Sen. Ben Sasse, R-Nebraska, says the digital revolution that fundamentally changed the economy is also "undermining" the country's overall sense of community.
"We're living through a digital revolution which is undermining 'place.' I think the biggest problem in America right now is loneliness. And the good news is it's fixable, but it requires friendship. It requires more attention to place and family and shared vocation and work and neighborhood and worshipping communities," Sasse said on "Face the Nation" Sunday.
In his new book "Them: Why We Hate Each Other — and How to Heal," Sasse argues that politics alone can't solve the country's problems. He said Sunday that the issues Americans are struggling with have been "decades in the coming" and aren't the fault of one specific figure or political ideology.

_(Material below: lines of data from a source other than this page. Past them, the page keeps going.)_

Relaxed point defects in W (Pm-3n)

Each is one defect in a periodic cell, named by the atoms that it adds and removes. Nearby atoms may have rearranged, and its site needn't be the most stable one. Unless it was free, the lattice is the bulk crystal's, which may come from another functional.

Dy in place of one W atom (DyW63), relaxed in r2SCAN:
64
Lattice="10.108 0 0 0 10.108 0 0 0 10.108" pbc="T T T"
W 7.576 3.791 0
W 7.576 6.317 0
W 5.06 2.529 1.26
W 0.001 2.56 1.257
W 0.001 7.548 1.257
W 5.06 7.579 1.26
Dy 1.264 0 2.527
W 3.854 0 2.527
W 6.318 0 2.527
W 8.781 0 2.527
W 7.583 2.536 2.527
W 2.552 2.584 2.527
W 1.251 5.054 2.527
W 3.79 5.054 2.527
W 6.314 5.054 2.527
W 8.842 5.054 2.527
W 2.552 7.524 2.527
W 7.583 7.572 2.527
W 5.06 2.529 3.794
W 0.001 2.56 3.797
W 0.001 7.548 3.797
W 5.06 7.579 3.794
W 5.052 0 5.063
W 10.083 0 5.111
W 2.526 1.27 5.087
W 7.575 1.267 5.056
W 2.527 3.795 5.059
W 7.576 3.791 5.054
W 5.055 5.054 5.056
W 10.104 5.054 5.059
W 2.527 6.313 5.059
W 7.576 6.317 5.054
W 2.526 8.838 5.087
W 7.575 8.841 5.056
W 0 2.532 6.322
W 5.059 2.527 6.318
W 0 7.576 6.322
W 5.059 7.581 6.318
W 1.276 0 7.581
W 3.793 0 7.581
W 6.321 0 7.581
W 8.845 0 7.581
W 2.531 2.532 7.581
W 7.58 2.529 7.581
W 1.264 5.054 7.581
W 3.795 5.054 7.581
W 6.318 5.054 7.581
W 8.84 5.054 7.581
W 2.531 7.576 7.581
W 7.58 7.579 7.581
W 0 2.532 8.84
W 5.059 2.527 8.844
W 0 7.576 8.84
W 5.059 7.581 8.844
W 5.052 0 10.099
W 10.083 0 10.051
W 2.526 1.27 10.075
W 7.575 1.267 10.106
W 2.527 3.795 10.103
W 5.055 5.054 10.106
W 10.104 5.054 10.103
W 2.527 6.313 10.103
W 2.526 8.838 10.075
W 7.575 8.841 10.106

Relaxed structures: AgCuIn4

One point defect at a time was put into AgCuIn4: Ag vacancy; In vacancy. The perfect cell has 24 atoms. Its lattice was held, and the atoms relaxed.

A neutral Ag vacancy in AgCuIn4 (I422), 24-atom cell, relaxed in PBEsol (VASP):
{"group": "I422", "cell": {"a": 9.58, "c": 10.695}, "sites": [["Ag", "2a", 0, 0, 0], ["Ag", "4d", 0, 0.5, 0.25], ["Cu", "4c", 0, 0.5, 0], ["Cu", "4e", 0, 0, 0.252], ["In", "16k", 0.0877, 0.2385, 0.3787], ["In", "16k", 0.0904, 0.2503, 0.874]]}

Relaxed structures: Sr3NbTi2O9

Biaxial strain was applied to Sr3NbTi2O9 in the (001) plane. Positive strain is tensile. The atoms and the rest of the lattice relaxed, so that the only stress is the imposed one.

Sr3NbTi2O9 (P4/mmm), -1.5% biaxial strain in the (001) plane, relaxed in PBE (VASP):
{"group": "P4/mmm", "cell": {"a": 3.928, "c": 12.069}, "sites": [["Nb", "1d", 0.5, 0.5, 0.5], ["O", "1c", 0.5, 0.5, 0], ["O", "2e", 0, 0.5, 0.5], ["O", "2h", 0.5, 0.5, 0.3327], ["O", "4i", 0, 0.5, 0.1663], ["Sr", "1a", 0, 0, 0], ["Sr", "2g", 0, 0, 0.3192], ["Ti", "2h", 0.5, 0.5, 0.1627]]}

Sr3NbTi2O9 (P4/mmm), -3% biaxial strain in the (001) plane, relaxed in PBE (VASP):
{"group": "P4/mmm", "cell": {"a": 3.868, "c": 12.192}, "sites": [["Nb", "1d", 0.5, 0.5, 0.5], ["O", "1c", 0.5, 0.5, 0], ["O", "2e", 0, 0.5, 0.5], ["O", "2h", 0.5, 0.5, 0.3329], ["O", "4i", 0, 0.5, 0.1662], ["Sr", "1a", 0, 0, 0], ["Sr", "2g", 0, 0, 0.319], ["Ti", "2h", 0.5, 0.5, 0.1624]]}

Sr3NbTi2O9 (P4/mmm), -4.5% biaxial strain in the (001) plane, relaxed in PBE (VASP):
{"group": "P4/mmm", "cell": {"a": 3.808, "c": 12.327}, "sites": [["Nb", "1d", 0.5, 0.5, 0.5], ["O", "1c", 0.5, 0.5, 0], ["O", "2e", 0, 0.5, 0.5], ["O", "2h", 0.5, 0.5, 0.3331], ["O", "4i", 0, 0.5, 0.1661], ["Sr", "1a", 0, 0, 0], ["Sr", "2g", 0, 0, 0.3189], ["Ti", "2h", 0.5, 0.5, 0.1621]]}

Sr3NbTi2O9 (P4/mmm), -4.5% biaxial strain in the (001) plane, other dimensions held, relaxed in PBE (VASP):
{"group": "P4/mmm", "cell": {"a": 3.808, "c": 11.961}, "sites": [["Nb", "1d", 0.5, 0.5, 0.5], ["O", "1c", 0.5, 0.5, 0], ["O", "2e", 0, 0.5, 0.5], ["O", "2h", 0.5, 0.5, 0.3319], ["O", "4i", 0, 0.5, 0.1662], ["Sr", "1a", 0, 0, 0], ["Sr", "2g", 0, 0, 0.3202], ["Ti", "2h", 0.5, 0.5, 0.1628]]}
Relaxed structures: P63/mmc MoSe2(0001) on Fd-3m Si(111)

4 cells of MoSe2(0001) on 3 of Si(111), with [2-1-10] along [1-21]; the film is strained by +0.5% and +0.5% in the plane and +0.0% along its normal. The learned potential PET-MAD placed the film on the substrate, for up to three pairs of terminations. DFT then relaxed up to 6 Å on each side of the interface, with the rest of the substrate held and the rest of the film rigid, and the same atoms of each slab alone.

The strained slab of P63/mmc MoSe2(0001) alone (16 Mo and 32 Se atoms), relaxed in r2SCAN+rVV10:
48
Lattice="0 6.6516 0 -5.7604 -3.3258 0 0 0 38.4" pbc="T T F"
Se -4.806 0.491 7.704
Se -1.925 2.154 7.704
Se -4.806 3.817 7.704
Se -1.925 5.48 7.703
Mo -3.845 -1.172 9.354
Mo -0.966 0.491 9.354
Mo -3.845 2.154 9.354
Mo -0.966 3.817 9.354
Se -4.806 0.491 11.005
Se -1.926 2.154 11.005
Se -4.806 3.817 11.004
Se -1.925 5.48 11.005
Se -3.843 -1.183 14.273
Se -0.963 0.48 14.273
Se -3.843 2.143 14.273
Se -0.963 3.806 14.273
Mo -4.802 0.479 15.928
Mo -1.922 2.142 15.928
Mo -4.802 3.805 15.928
Mo -1.922 5.468 15.928
Se -3.843 -1.184 17.583
Se -0.963 0.479 17.583
Se -3.843 2.142 17.583
Se -0.963 3.805 17.583
Se -4.804 0.477 20.842
Se -1.924 2.14 20.842
Se -4.804 3.803 20.842
Se -1.924 5.466 20.842
Mo -3.845 -1.186 22.495
Mo -0.965 0.477 22.495
Mo -3.845 2.14 22.495
Mo -0.965 3.803 22.495
Se -4.804 0.477 24.149
Se -1.924 2.14 24.149
Se -4.804 3.803 24.149
Se -1.924 5.466 24.149
Se -3.846 -1.181 27.426
Se -0.965 0.482 27.426
Se -3.846 2.144 27.426
Se -0.965 3.807 27.426
Mo -4.804 0.481 29.07
Mo -1.924 2.144 29.07
Mo -4.804 3.807 29.07
Mo -1.924 5.47 29.07
Se -3.843 -1.182 30.72
Se -0.963 0.481 30.72
Se -3.843 2.144 30.72
Se -0.963 3.807 30.72
Relaxed structures: Ta2RhNi8

In Ta2RhNi8, a fraction x of the Rh atoms was replaced by Ir. Every composition used one cell of 22 atoms with 2 of these sites, and the atoms and the lattice relaxed.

"President Trump can't fix this. He didn't cause this. Politics can't fix this. Politics didn't cause this, but it's true that our political tribalism is filling that vacuum, that loneliness that's coming from all these other institutions," he said. "We have a decline of the nuclear family structure, a lot the last 25 years, and politics is a place people look to try to find meaning in the absence of these other communities that actually can make you happy."
Sasse said social media is partly responsible for the decline of a sense of community.

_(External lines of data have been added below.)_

Relaxed point defects in Sc6V7C12 (R-3)

Each is one defect in a periodic cell, named by the atoms that it adds and removes. Nearby atoms may have rearranged, and its site needn't be the most stable one. Unless it was free, the lattice is the bulk crystal's, which may come from another functional.

One interstitial H atom (C24HSc12V14), relaxed in r2SCAN with the lattice free:
51
Lattice="0 6.3889 5.0168 -5.5329 -3.1944 5.0168 0 0 15.0503" pbc="T T T"
C -1.776 -0.502 2.593
V -0.018 0.016 3.75
V -0.843 2.988 3.732
C -3.414 -0.911 4.928
C -1.34 1.277 4.91
Sc -1.755 -0.504 6.187
V -2.557 2.441 6.243
Sc -0.428 4.657 6.312
C -3.05 0.739 7.443
H -0.018 0.016 7.51
C -5.12 -1.397 7.61
C -0.908 3.003 7.577
Sc -4.242 1.981 8.708
V -2.18 4.203 8.749
V -3.388 -0.971 8.778
Sc -1.336 1.26 8.834
C -4.655 0.226 9.945
C -0.449 4.629 9.927
C -1.772 -0.499 10.111
C -2.518 2.494 10.092
Sc -5.132 -1.415 11.204
V -0.018 0.016 11.271
V -3.005 0.787 11.289
V -0.849 2.993 11.26
Sc -3.832 3.729 11.329
C -1.345 1.279 12.428
C -3.409 -0.915 12.46
C -4.223 1.947 12.626
C -2.16 4.14 12.594
Sc -1.737 -0.503 13.725
V -4.72 0.233 13.795
V -2.564 2.438 13.766
Sc -0.437 4.64 13.851
C -3.797 3.724 14.944
C -3.05 0.732 14.962
C -5.119 -1.403 15.127
C -0.914 3 15.109
Sc -4.232 1.965 16.22
V -3.389 -0.978 16.305
Sc -1.327 1.245 16.346
V -2.18 4.196 16.276
C -0.448 4.623 17.445
C -4.661 0.223 17.477
C -2.519 2.487 17.611
Sc -5.141 -1.431 18.742
V -3.011 0.784 18.811
Sc -3.814 3.729 18.867
C -4.228 1.948 20.144
C -2.155 4.136 20.126
V -4.726 0.237 21.322
C -3.793 3.728 22.461

Relaxed structures: Co3Pd5

The amount of Ir in Co3Pd5 was varied, by putting it in place of one Co atom (site 2 of 2) in cells of 32 and 16 atoms. In each cell the atoms and the lattice relaxed.

Ir substituting for Co (site 2 of 2) in Co3Pd5 (P4/mmm), 8.33% Ir, spin-polarized, relaxed in PBEsol (VASP):
{"group": "I4mm", "cell": {"a": 5.338, "c": 29.819}, "sites": [["Co", "2a", 0, 0, 0.0628], ["Co", "2a", 0, 0, 0.5627], ["Co", "2a", 0, 0, 0.9384], ["Co", "4b", 0, 0.5, 0.0625], ["Co", "4b", 0, 0.5, 0.4384], ["Co", "8c", 0.2496, 0.2496, 0.2495], ["Ir", "2a", 0, 0, 0.4387], ["Pd", "2a", 0, 0, 0.1904], ["Pd", "2a", 0, 0, 0.3083], ["Pd", "2a", 0, 0, 0.6905], ["Pd", "2a", 0, 0, 0.8083], ["Pd", "4b", 0, 0.5, 0.1905], ["Pd", "4b", 0, 0.5, 0.3085], ["Pd", "8c", 0.2477, 0.2477, 0.8778], ["Pd", "8c", 0.2483, 0.2483, 0.0016], ["Pd", "8c", 0.2499, 0.2499, 0.6211]]}

Ir substituting for Co (site 2 of 2) in Co3Pd5 (P4/mmm), 8.33% Ir, spin-polarized, relaxed in r2SCAN (VASP):
{"group": "I4mm", "cell": {"a": 5.377, "c": 30.534}, "sites": [["Co", "2a", 0, 0, 0.0626], ["Co", "2a", 0, 0, 0.5629], ["Co", "2a", 0, 0, 0.9383], ["Co", "4b", 0, 0.5, 0.0622], ["Co", "4b", 0, 0.5, 0.4383], ["Co", "8c", 0.2498, 0.2498, 0.2495], ["Ir", "2a", 0, 0, 0.4392], ["Pd", "2a", 0, 0, 0.1903], ["Pd", "2a", 0, 0, 0.3086], ["Pd", "2a", 0, 0, 0.6902], ["Pd", "2a", 0, 0, 0.809], ["Pd", "4b", 0, 0.5, 0.1902], ["Pd", "4b", 0, 0.5, 0.3089], ["Pd", "8c", 0.2482, 0.2482, 0.8776], ["Pd", "8c", 0.2485, 0.2485, 0.0015], ["Pd", "8c", 0.2499, 0.2499, 0.1214]]}

Ir substituting for Co (site 2 of 2) in Co3Pd5 (P4/mmm), 16.7% Ir, spin-polarized, relaxed in PBEsol (VASP):
16
Lattice="-2.6736 2.6736 0 -2.6736 -2.6736 0 2.6736 0 14.9626" pbc="T T T"
Pd -1.337 -1.337 1.73
Pd -1.337 1.337 1.724
Pd -2.674 0 3.79
Pd 0 0 3.79
Ir -1.337 -1.337 5.649
Co -1.337 1.337 5.639
Pd -2.674 0 7.563
Pd 0 0 7.563
Co -1.337 -1.337 9.382
Co -1.337 1.337 9.374
Pd -2.674 0 11.116
Pd 0 0 11.116
Pd -1.337 -1.337 13.183
Pd -1.337 1.337 13.176
Co -2.674 0 14.935
Co 0 0 14.935

Ir substituting for Co (site 2 of 2) in Co3Pd5 (P4/mmm), 16.7% Ir, spin-polarized, relaxed in r2SCAN (VASP):
16
Lattice="-2.6959 2.6959 0 -2.6959 -2.6959 0 2.6959 0 15.2724" pbc="T T T"
Pd -1.348 -1.348 1.766
Pd -1.348 1.348 1.77
Pd -2.696 0 3.854
Pd 0 0 3.854
Co -1.348 1.348 5.742
Ir -1.348 -1.348 5.765
Pd -2.696 0 7.723
Pd 0 0 7.723
Co -1.348 -1.348 9.586
Co -1.348 1.348 9.559
Pd -2.696 0 11.358
Pd 0 0 11.358
Pd -1.348 1.348 13.446
Pd -1.348 -1.348 13.457
Co -2.696 0 15.246
Co 0 0 15.246

Relaxed structures: SnGeC14

Hydrostatic pressure was applied to SnGeC14. The atoms and the lattice relaxed at each pressure.

SnGeC14 (P-4m2), at 4 GPa, relaxed in PBE:
{"group": "P-4m2", "cell": {"a": 5.552, "c": 3.93}, "sites": [["C", "2g", 0, 0.5, 0.9878], ["C", "4i", 0.2537, 0.2537, 0.5], ["C", "4j", 0, 0.284, 0.7124], ["C", "4k", 0.2325, 0.5, 0.2658], ["Ge", "1b", 0.5, 0.5, 0], ["Sn", "1a", 0, 0, 0]]}

SnGeC14 (P-4m2), at 8 GPa, relaxed in PBE:
{"group": "P-4m2", "cell": {"a": 5.528, "c": 3.914}, "sites": [["C", "2g", 0, 0.5, 0.9883], ["C", "4i", 0.2537, 0.2537, 0.5], ["C", "4j", 0, 0.2842, 0.712], ["C", "4k", 0.2322, 0.5, 0.2659], ["Ge", "1b", 0.5, 0.5, 0], ["Sn", "1a", 0, 0, 0]]}

SnGeC14 (P-4m2), at 16 GPa, relaxed in PBE:
{"group": "P-4m2", "cell": {"a": 5.484, "c": 3.883}, "sites": [["C", "2g", 0, 0.5, 0.9891], ["C", "4i", 0.2537, 0.2537, 0.5], ["C", "4j", 0, 0.2847, 0.7114], ["C", "4k", 0.2317, 0.5, 0.2661], ["Ge", "1b", 0.5, 0.5, 0], ["Sn", "1a", 0, 0, 0]]}

Relaxed structures: Zr3Ti3In2C2

Biaxial strain was applied to Zr3Ti3In2C2 in the (001) plane. Positive strain is tensile. The atoms and the rest of the lattice relaxed, so that the only stress is the imposed one.

Zr3Ti3In2C2 (P-4m2), relaxed in PBE (GPAW):
{"group": "P-4m2", "cell": {"a": 4.425, "c": 8.814}, "sites": [["C", "2f", 0.5, 0.5, 0.2588], ["In", "1a", 0, 0, 0], ["In", "1d", 0, 0, 0.5], ["Ti", "1c", 0.5, 0.5, 0.5], ["Ti", "2g", 0, 0.5, 0.2604], ["Zr", "1b", 0.5, 0.5, 0], ["Zr", "2g", 0, 0.5, 0.741]]}

Zr3Ti3In2C2 (P-4m2), +0.75% biaxial strain in the (001) plane, relaxed in PBE (GPAW):
{"group": "P-4m2", "cell": {"a": 4.458, "c": 8.78}, "sites": [["C", "2f", 0.5, 0.5, 0.2589], ["In", "1a", 0, 0, 0], ["In", "1d", 0, 0, 0.5], ["Ti", "1c", 0.5, 0.5, 0.5], ["Ti", "2g", 0, 0.5, 0.2607], ["Zr", "1b", 0.5, 0.5, 0], ["Zr", "2g", 0, 0.5, 0.7407]]}

Zr3Ti3In2C2 (P-4m2), +1.5% biaxial strain in the (001) plane, relaxed in PBE (GPAW):
{"group": "P-4m2", "cell": {"a": 4.491, "c": 8.747}, "sites": [["C", "2f", 0.5, 0.5, 0.2589], ["In", "1a", 0, 0, 0], ["In", "1d", 0, 0, 0.5], ["Ti", "1c", 0.5, 0.5, 0.5], ["Ti", "2g", 0, 0.5, 0.261], ["Zr", "1b", 0.5, 0.5, 0], ["Zr", "2g", 0, 0.5, 0.7404]]}

Zr3Ti3In2C2 (P-4m2), +2.25% biaxial strain in the (001) plane, relaxed in PBE (GPAW):
{"group": "P-4m2", "cell": {"a": 4.524, "c": 8.715}, "sites": [["C", "2f", 0.5, 0.5, 0.259], ["In", "1a", 0, 0, 0], ["In", "1d", 0, 0, 0.5], ["Ti", "1c", 0.5, 0.5, 0.5], ["Ti", "2g", 0, 0.5, 0.2614], ["Zr", "1b", 0.5, 0.5, 0], ["Zr", "2g", 0, 0.5, 0.7401]]}

Zr3Ti3In2C2 (P-4m2), +2.25% biaxial strain in the (001) plane, other dimensions held, relaxed in PBE (GPAW):
{"group": "P-4m2", "cell": {"a": 4.524, "c": 8.814}, "sites": [["C", "2f", 0.5, 0.5, 0.2589], ["In", "1a", 0, 0, 0], ["In", "1d", 0, 0, 0.5], ["Ti", "1c", 0.5, 0.5, 0.5], ["Ti", "2g", 0, 0.5, 0.2613], ["Zr", "1b", 0.5, 0.5, 0], ["Zr", "2g", 0, 0.5, 0.7402]]}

"It turns out if you go from 200 to 500 social media friends or 500 to 1000. You don't get happier. But if you know the neighbor who lives two doors away from you, statistically you're more likely to be happy," Sasse said. "We need to attend to those kind of things. It's a big deal."
A fix for the country's issues? Sasse suggests rediscovering "plural vocations."
"Work is statistically one of the most significant drivers of whether or not people are happy. And part of that is because we like to do stuff together. We like to have shared projects," said Sasse.
He added that it was now the responsibility of politicians in Washington to explain to the American people that the days of "lifelong jobs" are gone.
"We shouldn't be lying to the American people about it. We should be thinking about what does it look like to help people get back to work, back to meaningful employment, back to shared labor with their neighbors when they're 35 and 40 and 45. We can't say, "I politician am going to protect your jobs forever." Because it's not true."